## What you will do
According to the text on aptitude's resolver, to what value has StepScore been pegged on the writer's computer?

━━━━━ Provided text

As I noted above, I've already checked in one change to the resolver's
behavior. It might also be worth seeing what happens with a massive
increase in StepScore, so I've pegged it at 10000 on my computer
to see whether the results I get are noticeably worse.
The third item above -- the fact that aptitude needs to do more work
to understand which packages can't be installed -- is interesting.
The Sudoku solver is very proactive about this: it keeps track at all
times of which cell values are legal, and updates these sets every
time it transitions. In contrast, aptitude constantly re-checks all
the possible moves
it could make to see which ones are
currently legal.
I think that the resolver's speed could be boosted a little by doing the following:
Cache the currently legal solutions of each dependency at the time it's inserted into the queue.
When a new search node is generated by resolving a dependency, drop the formerly legal
moves
that are knocked out (for instance, by installing a different version of the same package).Come up with a quick way of re-testing new conflicts (the global list of dead-ends) so that search nodes that are already in the queue can be checked against the conflicts that were added since they were queued.
These changes won't make aptitude able to solve problems that it couldn't solve before, or at least not very many of them, but they should make the resolver faster on every problem it encounters. However, I don't think I want to actually implement them. It would be tricky to confirm that the resolver got faster on real dependency problems (since it's normally almost instantaneous), the changes would make the resolver code more complex and fragile (less readable, less maintainable), and there's a real chance of breaking something. Unless there are cases where the resolver is currently too slow on real package archives that don't involve an exponential blowup, I'm going to shelve the idea for now.

━━━━━━━━━━
━━━━━ Supplied information

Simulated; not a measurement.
{"formula": "Ba3BiO", "space_group": "Pm-3m", "property": "optical response and colour of a metal", "method": {"name": "r²SCAN+rVV10", "program": "dft", "known_error": "In our tests on 21 metals, its reflectance near 633 nm missed the measured one by 4 percentage points in the median, but by 19 to 28 in copper, TiN and AuAl₂, and in an earlier test by 38 in VN."}, "notes": ["The spectrum is that of independent particles, without local fields or spin–orbit coupling. The free electrons' damping isn't calculated, but taken as 0.1 eV. The transitions between bands are smeared by 0.1 eV, and their lifetimes, which would smooth peaks and dips, are left out.", "A reflectance is a flat surface's at normal incidence, and the colour is that of its mirror reflection in daylight. They and ε are means over polarisations. The film is free-standing and has that mean ε, and the sunlight is AM1.5G. The sphere is far smaller than the wavelength, and a value for a range is a mean over photon energy. The dip is the lowest clear local minimum from 390 to 750 nm, and its place is only rough.", "The lowest plasmon is taken as the first energy at which ε₁ rises through zero with an ε₂ under 2, or under 5 if that zero is sharp. The strongest peak of energy loss can lie far higher."], "structure": {"cell": {"a": 5.412}, "sites": [["Ba", "3c", 0, 0.5, 0.5], ["Bi", "1a", 0, 0, 0], ["O", "1b", 0.5, 0.5, 0.5]], "relaxed_in": "r²SCAN+rVV10", "starting_structure": "a calculated one from the Alexandria database"}, "values": {"unscreened_plasma_energy_of_free_electrons_eV": 3.44, "lowest_plasmon_eV": 1.56, "interband_onset_eV": null, "width_of_clear_window_above_plasmon_eV": 0.0, "reflectance_percent": {"450 nm": 34, "550 nm": 26, "633 nm": 17, "650 nm": 15}, "permittivity_at_633_nm": {"ε1": 5.4, "ε2": 1.2}, "dip_in_reflectance": {"wavelength_nm": 730, "reflectance_percent": 4}, "interband_ε2": {"0.5 eV": 18, "0.75 eV": 14, "1 eV": 8.9, "1.25 eV": 3.8, "1.5 eV": 1.2, "2 eV": 1.2, "3 eV": 10, "5 eV": 3.9}, "colour_CIELAB": {"L*": 57, "a*": -7, "b*": -13, "C*": 15}, "sunlight_absorbed_by_an_opaque_piece_percent": 60, "daylight_through_a_10_nm_film_percent": 64, "absorption_of_a_small_sphere_in_water_um2_per_um3": {"400 to 700 nm": 9.1, "700 to 1350 nm": 21}, "mean_interband_ε2_from_800_to_2500_nm": 8.1}, "ground_state": {"method": "r²SCAN+rVV10", "program": "dft", "energy_above_hull_meV_per_atom": 25, "magnetic_order": "none"}, "notes_on_the_results": {"notes": ["With the transitions between bands, the lowest plasmon lies at 1.56 eV, where the mean ε₁ rises through zero and ε₂, with the free electrons' part, is 1.6.", "Up to 8 eV, the mean ε₂ of the transitions between bands has local peaks of 10 at 3.0 eV and 5.1 at 5.5 eV. It is already over 1 at 0.3 eV, the lowest energy that is looked at, so no onset is given. But it falls under 1 higher up. Counting only energies below 5 eV, it stays there longest from 1.63 eV, and that stretch ends at 1.94 eV. It is over 1 at the plasmon, so no clear window, in which it would stay under 1, opens there.", "Between 0.5 and 5 eV, a small sphere of it in water absorbs with its most prominent peak at 1.40 eV, where its cross-section for each volume is 66 μm² per μm³ and ε is −3.0 + 2.1i. By 5 eV that cross-section has risen further, to 80. The sphere's plasmon needs ε₁ near −3.5 and a small ε₂."]}, "run_times": {"this_property": ["r²SCAN+rVV10 single point with independent-particle optics (5 atoms, 500 k-points, 58 empty bands): 2.8 min on 4 vCPUs (AMD EPYC)."]}}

━━━━━━━━━━

## Response area
10000